DeAndre Daniels averaged 14.7 points per game during the year, but scored 27 points against Iowa State. (Bruce Bennett/Getty Images)
We’ve grown accustomed to seeing Shabazz Napier do out-of-this-world things, but the Huskies are a much tougher team to beat when Ryan Boatright or DeAndre Daniels are hitting shots. Daniels has the length to be a matchup nightmare inside and out, but he’s inconsistent. When he has it going – and Boatright isn’t just settling for long jumpers – UConn is a mismatch for a lot of teams. Iowa State learned that the hard way, as the Huskies moved on to the Elite Eight in Madison Square Garden on Friday night by a score of 81-76.

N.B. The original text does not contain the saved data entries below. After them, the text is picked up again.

First-principles data

Crystal & Space group & Theory & Remark & Bulk modulus B$_0$ [GPa] & experimental value \\
\hline
FeCo2Ni & C2/m & EAM (force field) & - & 163 & - \\
SrPbTi2O6 & Pmm2 & MACE-MPA-0 (machine-learned potential) & - & 56 & - \\
ordered Sc$_{0.8}$Al$_{0.2}$N & No. 139 & SevenNet-l3i5 (machine-learned potential) & - & 208 & - \\
Fe$_2$CoPd & No. 123 & PET-OMat-S (machine-learned potential) & - & 170 & - \\
ordered LiGa$_{0.5}$Al$_{0.5}$Ge & No. 160 & SevenNet-l3i5+D3(BJ) (machine-learned potential) & - & 70 & - \\
Sc$_3$In$_2$AlN$_6$ & No. 156 & PET-MAD-S 1.6 (machine-learned potential) & - & 145 & - \\
cristobalite-type BPO4 & I-4 & PBE+D3(BJ) & - & 68 & bulk modulus = 56 GPa (powder, high-pressure X-ray diffraction) \\
ZrIr4Zn & F-43m & SevenNet-l3i5 (machine-learned potential) & - & 248 & - \\
NiAs-type AlAs & P63/mmc & PET-MAD-S 1.6 (machine-learned potential) & - & 90 & bulk modulus = 73 GPa (NiAs type, high-pressure phase, extrapolated to zero pressure, EDXD) \\
SnSiO4 & Cmmm & DFT (r2SCAN) & - & 260 & - \\
face-centered cubic palladium & - & DFT (PBEsol) & - & 205 & bulk modulus = 181 GPa \\
Ge$_5$C$_3$ & No. 215 & PET-OMat-S (machine-learned potential) & - & 125 & - \\
HfNF & No. 216 & DFT (PBEsol) & - & 225 & - \\
CsKMnH6 & F-43m & PET-OMat-S+D3(BJ) (machine-learned potential) & - & 15 & - \\
niningerite (magnesium sulfide) & - & optB88-vdW & - & 75 & bulk modulus = 78.9 GPa (powder, high-pressure equation of state) \\
cubic lead titanate & - & SevenNet-0 (machine-learned potential) & - & 170 & PbTiO3 (tetragonal perovskite, P4mm): bulk modulus = 82.4 GPa (298 K, Birch-Murnaghan fit with K0' fixed at 4, high-pressure X-ray diffraction) \\
InAlCO & No. 186 & DFT (PBEsol) & - & 165 & - \\
BiLuO$_3$ & No. 156 & PBE+D3 & - & 129 & - \\
MnFePdNi$_9$ & No. 38 & PET-OMat-S (machine-learned potential) & - & 182 & - \\
cubic GeTe & Fm-3m & DFT (r2SCAN) & - & 53 & GeTe (R3m): bulk modulus = 36.7 GPa (resonant ultrasound spectroscopy at room temperature) \\
Hf$_3$Pt$_2$Si$_3$ & No. 63 & SevenNet-0 (machine-learned potential) & - & 163 & - \\
zinc-blende GaP & F-43m & DFT (r2SCAN) & - & 88 & bulk modulus = 88.8 GPa \\
manganese orthosilicate & No. 227 & rigid-ion Morse (force field) & not the ground state & 151 & Mn2SiO4 (olivine, Pnma): bulk modulus = 128.8 GPa (single crystal, 298 K, adiabatic, Hill average of single-crystal constants, resonance) \\
Mg$_3$Zn$_2$CdSe$_6$ & No. 157 & r²SCAN+D4 & - & 56 & - \\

First-principles data

compound  system  method  remark  BDE at 0 K [eV]
the gas-phase dissociation InCl(OMe) → InCl + OCH3  -  r²SCAN-D4//ωB97X-D3(BJ)  not checked against measurements  1.08
reaction V(NH2)(g) → V(g) + NH2(g)  -  ωB97M-V//ωB97X-D3(BJ)  not checked against measurements; a ground state's spin is unsure  3.33
gas-phase dissociation AlH3(NMe3) → AlH3 + NMe3  -  CCSD(T)//ωB97X-D3(BJ)  not checked against measurements  1.42
the gas-phase dissociation AsHBr2 → AsHBr + Br  -  CCSD(T)//ωB97X-D3(BJ)  not checked against measurements  2.52
the gas-phase dissociation CuF(vtms) → Cu(vtms) + F  vtms: vinyltrimethylsilane  r²SCAN-D4//ωB97X-D3(BJ)  not checked against measurements  5.93
gas-phase dissociation BH2(OEt) → BH(OEt) + H  -  CCSD(T)//ωB97X-D3(BJ)  not checked against measurements  4.43
gas-phase dissociation LaMeCl2 → LaMeCl + Cl  -  PBE0-D3(BJ)//ωB97X-D3(BJ)  not checked against measurements  5.22
gas-phase dissociation ZrCpH2 → ZrH2 + Cp  -  ωB97M-V//ωB97X-D3(BJ)  not checked against measurements  4.71
reaction MoFCl5(g) → MoCl5(g) + F(g)  -  ωB97M-V//ωB97X-D3(BJ)  not checked against measurements  2.51
the gas-phase dissociation Zr(CH2SiMe3)Cl3 → ZrCl3 + CH2SiMe3  -  r²SCAN-D4//ωB97X-D3(BJ)  not checked against measurements  3.01
reaction SbHBr(g) → SbBr(g) + H(g)  -  r²SCAN-D4//ωB97X-D3(BJ)  not checked against measurements  2.47
gas-phase dissociation TiCl4(NMe3) → TiCl4 + NMe3  -  ωB97M-V//ωB97X-D3(BJ)  not checked against measurements  0.73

{"compound": "Fe2CuS3", "space_group": "Pnma", "system": "substitutional As on the S site (As_S) (next to 2 Cu and 2 Fe), 1 in 12", "method": "HSE06", "remark": "doubtful: it relaxed to a cell whose proportions differ from the given one's by over 8%", "density of states within about 0.4 eV of the Fermi level [states/eV per atom]": 0.281}
{"compound": "CoNiSi4", "space_group": "Pmmn", "method": "PBEsol", "density of states within about 0.4 eV of the Fermi level [states/eV per atom]": 0.200}
{"compound": "Mg2CuGa8", "space_group": "Cmmm", "system": "Si substituting for Ga (site 1 of 3), 1 in 24", "method": "r²SCAN", "density of states within about 0.4 eV of the Fermi level [states/eV per atom]": 0.345}
{"compound": "CuPt6Hf", "space_group": "P4/mmm", "system": "neutral Cu monovacancy (V_Cu), 32-atom cell, from the pure elements", "method": "r²SCAN", "formation energy [eV]": 1.06}
{"compound": "CrB-type ScSi", "space_group": "Cmcm", "system": "substitutional Pb on the Sc site (Pb_Sc), 1 in 14", "method": "SG4", "remark": "doubtful: it includes the strain energy of another functional's geometry", "substitution energy [eV]": 3.43}
{"compound": "Pt4SSe5Te2", "space_group": "Pm", "system": "neutral Pt monovacancy (V_Pt) (next to 1 S, 3 Se and 2 Te), 24-atom cell", "method": "optB88-vdW", "density of states within about 0.4 eV of the Fermi level [states/eV per atom]": 0.344}
{"compound": "Cd2Sr", "space_group": "Imma", "method": "LDA", "remark": "doubtful: it includes the strain energy of another functional's geometry", "formation energy [eV per atom]": -0.34}
{"compound": "Pt4Cu3Sn", "space_group": "I4/mmm", "system": "neutral Cu vacancy (next to 4 Cu and 8 Pt), 32-atom cell, from the pure elements", "method": "PET-OMat-S (machine-learned potential)", "formation energy [eV]": 1.29}
{"compound": "Co4Pd3Mn2", "space_group": "C2/m", "method": "PBEsol", "formation energy [eV per atom]": 0.10}
{"compound": "ZnCdSeTe", "space_group": "I2_12_12_1", "system": "substitutional P on the Se site (P_Se) (site 2 of 2), 1 in 8", "method": "r²SCAN", "lattice constant a [Å]": 6.042, "lattice constant b [Å]": 6.038, "lattice constant c [Å]": 24.81, "mean distance from the doped site to its 4 nearest neighbours [Å]": 2.428, "change in volume per atom [%]": -1.009}
{"compound": "AlPd6Hf", "space_group": "P4/mmm", "system": "substitutional Zn on the Pd site (Zn_Pd) (next to 4 Hf and 8 Pd), 1 in 24", "method": "SevenNet-0 (machine-learned potential)", "substitution energy [eV]": 0.46}
{"compound": "AlZn2PdPt2Ti3 (010) surface", "space_group": "Amm2", "system": "6.4 Å film", "method": "PBEsol", "surface energy [J/m²]": 2.33}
Calculated properties

Formula & System & Functional & Remark & Nuclear quadrupole coupling constant C_Q of ¹⁷O [MHz] \\
\hline
amorphous InGaZnO4 & O atom (bonded to 1 In and 2 Ga; 2.71 Å from the defect) at interstitial H (charge -1; as a hydroxyl; nearest metals Ga at 2.2 Å, Zn at 2.4 Å, Ga at 2.4 Å, In at 2.9 Å and Ga at 3.0 Å) & LAK on r²SCAN geometries & such values missed their lab check; a learned potential made the glass; metals trap two of the electrons, and in HSE06 such forms are almost never as stable as charge +1; includes a lasting rearrangement of the glass & 4.06 \\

formula	space group	case	functional	critical temperature for superconductivity at an electron doping concentration of 0.1 per atom [K]	superconducting transition temperature from anisotropic theory with 0.1 added electrons per atom [K]	electron-phonon coupling strength with 0.1 extra electrons per atom	logarithmically averaged phonon energy ħω_log with 0.1 added electrons per atom [meV]
full-Heusler AuBiSr2	-	carriers: electrons, per-atom: 0.1	DFT-PBEsol	0.5	0.6	0.47	5.6
ordered Ta0.5Nb0.5O2	P2_1, No. 4	carriers: electrons, per-atom: 0.1	DFT-PBEsol	20.0	22.5	1.04	23.1
Sr3As4	Fdd2	carriers: electrons, per-atom: 0.1	DFT-PBEsol	5.2	5.4	0.82	9.4
1T-SSeSn	-	carriers: electrons, per-atom: 0.1	DFT-PBEsol	9.5	9.5	0.91	13.3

Daniels scored 27 points, including connecting on six straight shots in the second half, and added 10 rebounds as the Huskies stormed past the Cyclones.
UConn had the early edge in intensity and had the crowd on its side. Iowa State was called for a five-second call just 29 seconds into the game, and the pair of Boatright (16 points) and Napier (19 points, five rebounds, five assists) were aggressive. The two scored 20 of UConn’s first 25 points on 7-of-9 shooting and were 6-of-6 from beyond the arc. UConn was 7-of-12 from deep in the first half.
The Huskies did a good job early on defending the Cyclones in their half court sets. What Iowa State does best is score in quick spurts – it can turn defense into offense off missed shots and turnovers and put together an 8-0 run in a hurry.
It was clear Iowa State could’ve used the injured Georges Niang (16.7 ppg, 4.5 reb, 3.6 ast), especially on the offensive end. Melvin Ejim had a tough time finding his shot. He was 3-of-13 from the floor, and DeAndre Kane, the star of the win over UNC, started 4-of-12 before hitting a few shots late to finish with 16 points. The poor shooting night from Ejim and Kane negated a bright performance from Dustin Hogue. The junior scored a game-high 34 points on 15-of-19 shooting and was the Cyclones' best offensive weapon on the evening. Plus he had one heck of a haircut.
Connecticut has been able to rely on Napier all year long, but it's Daniels and Boatright have been question marks each night. With Napier's teammates playing a major role on both ends of the floor, teams can't key in on Napier, which allows UConn to spread the floor more effectively. That approach now has the Huskies a game away from the Final Four.